Jewish star. Credit: Cottonbro Studio/Pexels.
Jewish star. Credit: Cottonbro Studio/Pexels.

A near-unanimous U.S. House passed a resolution on Wednesday marking Jewish American Heritage Month by asking elected officials and other leaders to call out antisemitism and to educate the public about the accomplishments of Jewish Americans.

“It is a resolution that highlights the enduring contributions of Jewish Americans to our country,” Rep. Debbie Wasserman Schultz (D-Fla.), who introduced the first Jewish Heritage Month resolution in December 2005, said on the House floor.

Wasserman Schultz has sponsored the resolution since President George W. Bush proclaimed the first Jewish Heritage Month in 2006.

The month celebrates “the generations of Jewish Americans who were integral parts of the rich mosaic of people and heritages that make up these United States,” Wasserman Schultz said.

The resolution singled out several accomplished Jews, including the inventors Irving Naxon (slow cooker), Sylvan Goldman (shopping cart) and Edwin Land (Polaroid instant camera). It also named Ruth Handler, who founded Mattel and invented the Barbie doll, and Ralph Baer, whose “Brown Box” was a prototype for the first multiplayer, multiprogram video game system, as well as the actress Hedy Lamarr, whose concept of “frequency hopping” made possible such wireless communications technologies as wifi, GPS and bluetooth.

“As Jews, we have a long-standing commitment to tikkun olam, a commitment to repair the world,” Wasserman Schultz said. “We take great pride regarding the impact we have made on so many generations of Americans.”

The vote was 421-1, with just one Republican, Rep. Thomas Massie (R-Ky.) voting no.

Massie was one of the GOP lawmakers who successfully delayed a vote on legislation to extend existing anti-boycott legislation to prevent compliance with boycotts imposed by international governmental organizations like the United Nations.

For the second straight year, the debate took place against a rising tide of Jew-hatred that followed the Hamas-led terror attacks in southern Israel on Oct. 7, 2023. The Anti-Defamation League’s annual audit of Jew-hatred reported a record 9,354 incidents of assault, harassment and vandalism in 2024, the fourth straight year of a new annual high and the most since the audit began 46 years ago.

“This House, elected officials at the state and local level, faith leaders, community leaders and university administrators all have an obligation to confront antisemitism,” Rep. Derek Schmidt (R-Kan.) said during the House floor debate.

But Rep. Jamie Raskin (D-Md.), who is Jewish, wondered aloud why Jew-hatred wasn’t called out in the case of Ed Martin, whom U.S. President Donald Trump first tried to install as the U.S. attorney for the District of Columbia.
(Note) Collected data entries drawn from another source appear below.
Calculated properties

Q: What does DFT (r2SCAN) give for a (112̄0)-oriented surface of Nb₃S₄ (P6₃/m, no. 176) (slab: large)?
A: The DFT-r2SCAN adsorption energy of atomic hydrogen is -0.68 eV.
Simulation summary

Mg2Y3Sc (P4/mmm), +3% uniaxial strain along [100]
functional: MS-PBEl
density of states within about 0.2 eV of the Fermi energy: 1.501 states/eV per atom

compound; space group; method; K0 [GPa]
Cu2ZnSiTeS3; Cm, monoclinic; r2SCAN; 76
V3Mn4Al; Im-3m, cubic; r²SCAN+rVV10; 106
Cu2MgSnTe4; I-42m; r²SCAN+rVV10; 50
Hf6RePb2; P-62m, hexagonal; r²SCAN+rVV10; 122
Y4GeN3; P6_3/mmc, hexagonal; r2SCAN; 133
Sc2GeTe4; C2/m, monoclinic; r2SCAN; 37
Cu2Ga2TeS3; C2, monoclinic; r²SCAN+rVV10; 79
CsTe2O6; R-3m, rhombohedral; r2SCAN; 116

Calculated properties

Compound  Case  Theory  Remark  Reaction enthalpy at 298 K [eV]
reaction Ru(CH2CHCHCH2)(PhEt)(g) + 24 H2O(g) → Ru(s) + 12 CO2(g) + 32 H2(g)  PhEt: ethylbenzene  ωB97M-V with measured sublimation enthalpies  this method missed its lab check  9.42
reaction Ir(C2H4)2Cp(g) + AlI3(g) + 1/2 H2(g) → IrAl(s) + CpH(g) + 2 C2H4(g) + 3/2 I2(g)  -  ωB97M-V with measured sublimation enthalpies and rev-vdW-DF2's formation energy of the solid  this method missed its lab check  1.30
reaction Co(iPr-dad)2(g) + Si2H6(g) → CoSi2(s) + 8/3 CH3CCH(g) + 2 CH3CN(g) + C2H4(g) + 2 HCN(g) + 23/3 H2(g)  iPr-dad: 1,4-diisopropyl-1,4-diazabutadiene  ωB97M-V with measured sublimation enthalpies and rev-vdW-DF2's formation energy of the solid  this method missed its lab check  8.49
reaction Mo(N(CH3)2)4(g) + 8 H2O(g) → Mo(s) + 8 CO(g) + 20 H2(g) + 2 N2(g)  -  CCSD(T) with measured sublimation enthalpies  -  9.55
formation of solid MoSi2 from MoCl4(g) and 6 SiH2I2(g) with release of SiCl4(g), 3 SiI4(g) and 6 H2(g)  -  ωB97M(2) with measured sublimation enthalpies and rev-vdW-DF2's formation energy of the solid  the same calculation in ωB97M-V missed its lab check  -5.22
reaction 3 IrCl(CO)3(g) + 13/4 Si2H6(g) → Ir3Si5(s) + 3/2 SiCl2(g) + 9 CO(g) + 39/4 H2(g)  -  ωB97M(2) with measured sublimation enthalpies and rev-vdW-DF2's formation energy of the solid  the same calculation in ωB97M-V missed its lab check  -1.05
reaction Rh(acac)(CO)2(g) + 3/2 N2H4(g) → Rh(s) + 3 HCN(g) + 4 CO(g) + 5 H2(g)  acac: acetylacetonate  ωB97M-V with measured sublimation enthalpies  this method missed its lab check  4.88
reaction Ta(CH3)3Cl2(g) + 2 SiH3N(CH3)2(g) → TaSi2(s) + 2 CH3NCH2(g) + 3/2 H2(g) + 3 CH4(g) + 2 HCl(g)  -  ωB97M-V with measured sublimation enthalpies and rev-vdW-DF2's formation energy of the solid  this method missed its lab check  0.02
reaction Cu(dmap)2(g) + 4 AlH3(N(CH3)3)(g) → CuAl2(s) + 2 AlH2(dmap)(g) + 4 N(CH3)3(g) + 4 H2(g)  dmap: 1-dimethylamino-2-propoxide  ωB97M-V with measured sublimation enthalpies and rev-vdW-DF2's formation energy of the solid  this method missed its lab check  -3.07
reaction IrCl(CO)3(g) + 1/2 [AlI3]2(g) → Ir(s) + AlClI2(g) + 3 CO(g) + 1/2 I2(g)  -  ωB97M-V with measured sublimation enthalpies  this method missed its lab check  1.58
reaction Ni(CH2CHCH2)2(g) + 3 Al(CH3)3(g) → NiAl3(s) + 15/2 C2H2(g) + 11 H2(g)  -  ωB97M-V with measured sublimation enthalpies and rev-vdW-DF2's formation energy of the solid  this method missed its lab check  16.64
the reaction Pt(MeCp)(CH3)3(g) + SiH2Cl2(g) → PtSi(s) + cyclo[C(CH2)CHCHCHCH](g) + 3/2 C2H4(g) + 2 H2(g) + 2 HCl(g)  -  ωB97M(2) with measured sublimation enthalpies and rev-vdW-DF2's formation energy of the solid  the same calculation in ωB97M-V missed its lab check  1.50
reaction Ru(C6H6)(chd)(g) + AlCl3(g) + 1/2 H2(g) → RuAl(s) + 2 C6H6(g) + 3 HCl(g)  chd: 1,3-cyclohexadiene  CCSD(T) with measured sublimation enthalpies and rev-vdW-DF2's formation energy of the solid  -  1.06
reaction 3 Rh(Me-amd)(CO)2(g) + 4 SiH3N(CH3)2(g) → Rh3Si4(s) + 3 CH3NCCH2(g) + 4 CH3NCH2(g) + 3 HCN(g) + 6 CO(g) + 25/2 H2(g)  Me-amd: N,N'-dimethylacetamidinate  ωB97M-V with measured sublimation enthalpies and rev-vdW-DF2's formation energy of the solid  this method missed its lab check  9.23
reaction 6 Al(CH3CH(CH2)CH3)3(g) + 1/2 [ScCl3]2(g) → Al3Sc(s) + 3 Al(CH3CH(CH2)CH3)2Cl(g) + 12 CH3C(CH2)CH3(g) + 6 H2(g)  -  ωB97M(2) with measured sublimation enthalpies and rev-vdW-DF2's formation energy of the solid  the same calculation in ωB97M-V missed its lab check  7.84
conversion of W(C6H6)2(g) + 2 SiHCl3(g) + 2 H2(g) into WSi2(s) + 2 C6H6(g) + 6 HCl(g)  -  ωB97M(2) with measured sublimation enthalpies and rev-vdW-DF2's formation energy of the solid  the same calculation in ωB97M-V missed its lab check  1.75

After the Senate balked, Trump named Martin an associate deputy attorney general, which does not require Senate confirmation.

Martin praised one of the Jan. 6, 2021 insurrectionists, whom Trump pardoned and who has backed Nazi ideology and posed as Adolf Hitler, The Washington Post reported. Martin called the man, Timothy Hale-Cusanelli, a friend “slurred and smeared” by allegations of antisemitism.
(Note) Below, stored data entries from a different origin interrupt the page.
When C₄F₁₂P₂ (P1̄) (under 0.5 GPa) is calculated with PBEsol+D3(BJ), the calculated bandgap is 3.85 eV.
DFT results

We ran MACE-MPA-0 (machine-learned potential) on the point defect V_{Mg}^0 (site 3 of 4) in magnesium cadmium selenide (Mg4CdSe5) (Cm, monoclinic) (30-atom supercell, elemental reference states) and found that its formation energy E_f is 4.16 eV.

We ran r²SCAN+rVV10 on Te substituting for Br in BiBr3 (P-31m) (8.33% Te) and found that its cell spin magnetic moment is 1 Bohr magnetons and its largest atomic spin magnetic moment is 0.487 Bohr magnetons.

We ran r²SCAN on the point defect Hg_{Al} in 2H delafossite AgAlO2 (25% Hg-doped, under +1% (0001) epitaxial strain) (remark: doubtful: the moment doesn't fit the electron count, so bands are partly filled on this k-mesh) and found that its cell spin magnetic moment is 0.852 Bohr magnetons and its largest atomic spin magnetic moment is 0.317 Bohr magnetons.

We ran PBEsol on Ta substituting for Hf (3-fold site) in Hf8C5 (R-3m) (12.5% Ta) (remark: doubtful: the average over energy may be far from the value at the Fermi level itself, and can even change the other way) and found that its density of states within about 0.4 eV of the Fermi energy is 0.332 states/eV per atom.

formula, symmetry, theory, result
W2O2(PO4)(P2O7), "P-1, triclinic", r²SCAN+U, m_e* 6.20 m₀
NaLa2InS5, Cmc21, DFT-r2SCAN, nearest-neighbour In–S distance 2.44 Å; nearest-neighbour Na–S distance 2.71 Å; nearest-neighbour La–S distance 2.84 Å
Co2RuGaC, "P4/mmm, tetragonal", DFT-r2SCAN, average volume per atom 11.2 Å3/atom
Mn3FeCl8, "C2/m, monoclinic", DFT-HSE06, maximum absolute local magnetic moment on Mn (atomic-sphere integration) 4.50 μ_B; maximum absolute local magnetic moment on Fe (atomic-sphere integration) 3.64 μ_B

Computed values

- gas-phase reaction CoF → Co + F: PBE0-D3(BJ) Co-F distance to the leaving ligand in the reactant 1.735 Å, total Wiberg-Mayer bond order to the leaving ligand 0.60, relaxed force constant of the bond that breaks 375 N/m, Bader charge on the leaving ligand in the reactant -0.69 e, electronic dissociation energy to unrelaxed fragments 416 kJ/mol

* monoclinic C$_{14}$H$_{13}$NOS (space group P2$_{1}$): r²SCAN+rVV10 ⟨q$_{Bader}$⟩(C) 0.06 e, ⟨q$_{Bader}$⟩(H) 0.10 e, ⟨q$_{Bader}$⟩(O) -1.16 e, ⟨q$_{Bader}$⟩(N) -1.27 e, ⟨q$_{Bader}$⟩(S) 0.29 e
* triclinic C$_{6}$H$_{13}$Cl$_{2}$NO$_{2}$PtS (space group P-1): r²SCAN+rVV10 N 2p electron count per atom (filled states) 3.3, centre of gravity of the occupied N 2p states with respect to the top of the valence band -6.41 eV, H 1s electron count per atom (filled states) 0.6, centre of gravity of the occupied H 1s states with respect to the top of the valence band -5.39 eV, Pt 5d electron count per atom (filled states) 8.6, centre of gravity of the occupied Pt 5d states with respect to the top of the valence band -1.74 eV
* monoclinic Ca$_{3}$IrGa$_{3}$ (space group C2/m): r2SCAN meta-GGA first-neighbor distance r(Ir–Ga) 2.48 angstrom, nearest-neighbour spacing d(Ga–Ga) 2.56 angstrom, first-neighbor distance r(Ca–Ga) 3.04 angstrom
* NiAuZn6 (space group C2/m): r2SCAN meta-GGA Ni 3d electron count per atom (filled states) 9.1, occupied Ni 3d band center relative to the Fermi level -1.53 eV, Au 5d electron count per atom (filled states) 9.8, occupied Au 5d band center relative to the Fermi level -5.34 eV, Zn 3d electron count per atom (filled states) 10, occupied Zn 3d band center relative to the Fermi level -7.80 eV
* trigonal ordered MgSe$_{0.5}$S$_{0.5}$ (space group P3m1): r2SCAN meta-GGA splitting of the top two valence bands 0.00 eV
* tetragonal RbOsIrP$_{2}$ (space group I-4m2): HSE06 hybrid DFT computed band-gap energy (incl. SOC) 0.00 eV
* orthorhombic SrPtAl$_{3}$ (space group Pnma): r2SCAN meta-GGA absorption cross section per particle volume (C$_{abs}$/V) for a small sphere immersed in water, 400 to 700 nm 17 μm²/μm³, absorption cross section per particle volume (C$_{abs}$/V) for a small sphere immersed in water, 700 to 1350 nm 6.6 μm²/μm³
* tetragonal CaIrSn$_{5}$ (space group P4/mmm): r2SCAN meta-GGA color coordinate L* 82, CIE a* 1, b* -2, chroma (C*$_{ab}$) 2
* cubic YRhGa$_{3}$ (space group Pm-3m): r2SCAN meta-GGA C$_{11}$ 179 GPa, C$_{12}$ 83.0 GPa, C$_{44}$ 67.4 GPa
* triclinic Ti$_{3}$Nb$_{4}$V$_{2}$ (space group P-1): r2SCAN meta-GGA 3d-projected local density of states at the Fermi level per eV per titanium atom 1.35, 4d-projected local density of states at the Fermi level per eV per niobium atom 1.02, 3d-projected local density of states at the Fermi level per eV per vanadium atom 0.96
* NH4CdPO4·H2O (space group Pnma): r²SCAN+SOC VB spin splitting 0.00 meV, spin-splitting coefficient α$_{VB}$ 0.00 eV Å, magnitude of the conduction-band spin splitting 0.00 meV, k-linear conduction-band spin-splitting coefficient 0.00 eV Å
* trigonal InPuVCl$_{6}$ (space group P-31c): HSE06 hybrid DFT computed energy band gap 2.6 eV
* triclinic Ce$_{5}$C$_{2}$Cl$_{9}$ (space group P-1): r²SCAN+U hole effective mass at 8 degrees from the crystallographic c direction 7.4 m_0, effective mass of holes at 15° to the ac-plane normal 37 m_0
* tetragonal Ga$_{2}$Al$_{2}$Sn (space group P4/mbm): r2SCAN meta-GGA mean Bader atomic volume of gallium 20.6 Å3, mean Bader atomic volume of aluminum 14.6 Å3, mean Bader atomic volume of tin 25.0 Å3
* orthorhombic ScInSn (space group Cmcm): r2SCAN meta-GGA C$_{44}$ 29.1 GPa, C$_{55}$ 66.4 GPa, C$_{66}$ 42.7 GPa
* tetragonal La$_{2}$IrPdAg (space group P4/nmm): r2SCAN meta-GGA 5d-projected local density of states at the Fermi level per eV per lanthanum atom 0.40, 4f-projected local density of states at the Fermi level per eV per lanthanum atom 0.041, 5d-projected local density of states at the Fermi level per eV per iridium atom 0.093, 4d-projected local density of states at the Fermi level per eV per palladium atom 0.073, 4d-projected local density of states at the Fermi level per eV per silver atom 0.027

“We must insist that men like Ed Martin and his antisemitic associates and friends have no place representing the people of the United States in our government,” Raskin said. “We must pay more than lip service to the idea of fighting antisemitism.”

Rep. Randy Fine (R-Fla.), a newly elected Jewish member of Congress, responded that the House debate was neither the time nor the place to discuss Martin.
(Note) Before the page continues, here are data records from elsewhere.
## hafnium molybdenum nitride (HfMoN2) [P-3m1], -3% equibiaxial strain in (0001)
PBE results
lattice constant a: 2.872 Å
lattice constant c: 5.884 Å
density: 11.95 g/cm³
mean distance to the nearest neighbour: 2.200 Å
shortest distance from Hf to its first shell of neighbours: 2.250 Å
longest distance from Hf to its first shell of neighbours: 2.250 Å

First-principles data

| Formula | Symmetry | System | Theory | Remark | Average electron effective mass [m0] |
|---|---|---|---|---|---|
| Al2GeSe | I-42d | biaxial ε_∥ = -1.6%, (001) plane | optB88-vdW | - | 0.10 |
| BI3 | P63/m | - | optB86b-vdW | doubtful | 2.03 |
| CrSeBr | C2/m | - | r²SCAN+rVV10 | - | 0.65 |
| wolframite-type MoMgO4 | P2/c | - | rMGGAC | - | 1.91 |
| C4H8Cl2N8Zn | P21/c | - | DFT (LDA) | doubtful | 2.67 |
| S | C2/c | biaxial ε_∥ = +1.5%, (100) plane | rev-vdW-DF2 | - | 0.71 |
| B7NAs6 | I-4m2 | - | GFN1-xTB (tight binding) | - | 0.31 |
| Al2Ga2Te5Se | P1 | - | mBJ | - | 0.28 |
| KAgMnCl6 | P312 | - | DFT-PBEsol | doubtful | 4.27 |
| defect chalcopyrite HgIn2Te4 | I-4 | - | PBEsol+D3 | - | 0.05 |
| Ba2SiO4 | P21/m | biaxial ε_∥ = -2.4%, (100) plane | r²SCAN-L | - | 0.48 |
| NbBiO4 | Cmcm | - | DFT-PBEsol | - | 0.79 |
| Rb4ZrTiAs4 | I222 | - | DFT-PBEsol | - | 1.38 |
| Be4MgSSe4 | R3m | biaxial ε_∥ = +2%, (10-10) plane | EV93 | - | 0.44 |
| RbCl2 | I4/mmm | +3% biaxial strain in the (110) plane, other dimensions held | DFT-PBEsol | - | 1.26 |
| AgC4N3 | Ima2 | - | rev-vdW-DF2 | doubtful | 4.03 |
DFT results

- YbCu₂Si₂(100) surface in I4/mmm, 5.9 Å thick film: DFT-r2SCAN (remark: doubtful) surface formation energy 1.63 J/m²
- calcium dioxide, (001)-oriented film, ~14 Å thick, outermost Ca replaced by Ba: HLE16 EA 0.86 eV
- post-perovskite MgGeO3 in Cmcm, Au substituting for Mg, 1 in 6: DFT-PBEsol net spin magnetization integrated over the cell 1 μ_B, maximum site-projected spin moment 0.489 μ_B
- YPd₂ZnGa₂(112̄0) surface in P3̄m1, 8.5 Å thick film: DFT-r2SCAN avg. NN distance r_NN 2.606 Å, distance between the top and bottom atomic planes of the slab 6.745 Å, smallest interatomic separation 2.461 Å
- Sr9In3O2 in P-3: WC density of states within about 0.4 eV of the Fermi energy 0.803 states/eV per atom
- NiCu₃Al(112̄0) surface in R3m, 7.8 Å thick film: DFT-PBEsol net magnetic moment μ 0.06 Bohr magnetons per atom
- CaCoS₂O₈ in C2/m: DFT-r2SCAN lattice parameter a 7.987 Å, b-axis lattice constant 5.239 Å, cell parameter along the c axis 7.073 Å
- LiVSe₂ in R3m: DD-RSH-CAM calculated widest band gap in the vicinity of the Fermi level 0.403 eV, calculated E_gap (HOMO-LUMO) 0.403 eV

“A resolution like this that says that people should care about these issues is not the time for people to go and make partisan potshots about antisemitism,” Fine said on the floor. “Antisemitism doesn’t have a monopoly on either party. Both have it. My side does too. But where we fight together to take it on and not to take shots, we actually begin to solve the problem.”

“If a discussion of antisemitism and the contributions of Jewish Americans is not an appropriate time to talk about antisemitism in the government, I wonder what is,” Raskin countered.